* **Provided passage**:
The open source model

Open source is a collaborative software development and distribution model that allows people with common interests to gather and produce something that no individual can create on their own. It allows the creation of value that is bigger than the sum of its parts. Open source is enabled by distributed collaboration tools (IRC, email, git, wiki, issue trackers, etc.), distributed and protected by an open source licensing model and often governed by software foundations such as the Apache Software Foundation (ASF), Cloud Native Computing Foundation (CNCF), etc.

* **Exercise details**: Which two software foundations does the passage on the open source model name as examples of those that often govern open source?

* **Collected material**:
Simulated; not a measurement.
{"formula": "MoBi2S", "space_group": "C2/m", "property": "electric field gradients and quadrupole couplings", "method": {"name": "r²SCAN+rVV10", "program": "dft", "known_error": "In our tests on 74 crystals, 83 quadrupole couplings of various elements lay typically 10% from the measured ones, and within 25% four times in five, though small ones can be far off."}, "notes": ["The gradients are for atoms at rest. Vzz is the tensor's principal value of largest size. A coupling is the size of eQVzz/h, for the isotope's tabulated quadrupole moment Q (Stone, IAEA, INDC(NDS)-0833, 2021, and for Bi arXiv:2503.19488). A site's number counts its element's sites in the structure's order. The gradients are calculated with harder PAW data than usual, which can change the gradients at elements other than Bi by about a tenth.", "Spin–orbit coupling is left out, which can move the gradients at and beside Bi. In our tests it moved some heavy elements' by next to nothing, and Bi's in Bi₂Se₃ by over half."], "caution": "Some of these results are doubtful; see the notes after them.", "values": {"sites": {"Mo": {"Vzz_1e21_V_per_m2": -3.97, "asymmetry": 0.48, "isotope": "95Mo", "quadrupole_coupling_size_MHz": 2.11, "highest_NQR_line_MHz": 0.608}, "Bi1": {"Vzz_1e21_V_per_m2": 26.2, "asymmetry": 0.19, "Vzz_axis": "towards a neighbouring Bi", "isotope": "209Bi", "quadrupole_coupling_size_MHz": 267, "highest_NQR_line_MHz": 44.4}, "Bi2": {"Vzz_1e21_V_per_m2": -60.9, "asymmetry": 0.77, "Vzz_axis": "at 47° to its shortest bond (to Mo)", "isotope": "209Bi", "quadrupole_coupling_size_MHz": 621, "highest_NQR_line_MHz": 98.3}, "S": {"Vzz_1e21_V_per_m2": -3.36, "asymmetry": 0.04, "isotope": "33S", "quadrupole_coupling_size_MHz": 5.64, "highest_NQR_line_MHz": 2.82}}}, "structure": {"cell": {"a": 18.795, "b": 3.277, "c": 6.647, "beta": 96.09}, "sites": [["Mo", "4i", 0.2435, 0, 0.3351], ["Bi", "4i", 0.0132, 0, 0.7775], ["Bi", "4i", 0.1706, 0, 0.9168], ["S", "4i", 0.3414, 0, 0.5918]], "relaxed_in": "r²SCAN+rVV10", "starting_structure": "a calculated one from the Alexandria database"}, "ground_state": {"method": "r²SCAN+rVV10", "program": "dft", "energy_above_hull_meV_per_atom": 59, "magnetic_order": "none"}, "notes_on_the_results": {"notes": ["By Löwdin's projections, Bi1's p orbital along the axis of Vzz holds 0.93 electrons, and the two across it 1.05 each on average; Bi2's p orbital along the axis of Vzz holds 1.26 electrons, and the two across it 0.99 each on average. These counts move charge from anions to cations, so they compare only between sites with like neighbours, and to about 0.03 electron. In our tests such counts followed large changes of a gradient, but not always those of about 10%.", "At Mo and S, a coarser mesh of k-points may change the gradient by up to a quarter, or by 0.04 × 10²¹ V/m² where it is small."]}, "run_times": {"this_property": ["r²SCAN+rVV10 single point with electric field gradients, 2 runs (8 atoms, 800 eV cutoff): 56 s (2,240 k-points) and 61 s (1,080 k-points) on 16 vCPUs.", "r²SCAN+rVV10 single point (8 atoms, 450 k-points): 19 s on 16 vCPUs (Intel Xeon).", "Together these used 36 vCPU-minutes."]}}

* **Task solution**: The Apache Software Foundation (ASF) and the Cloud Native Computing Foundation (CNCF).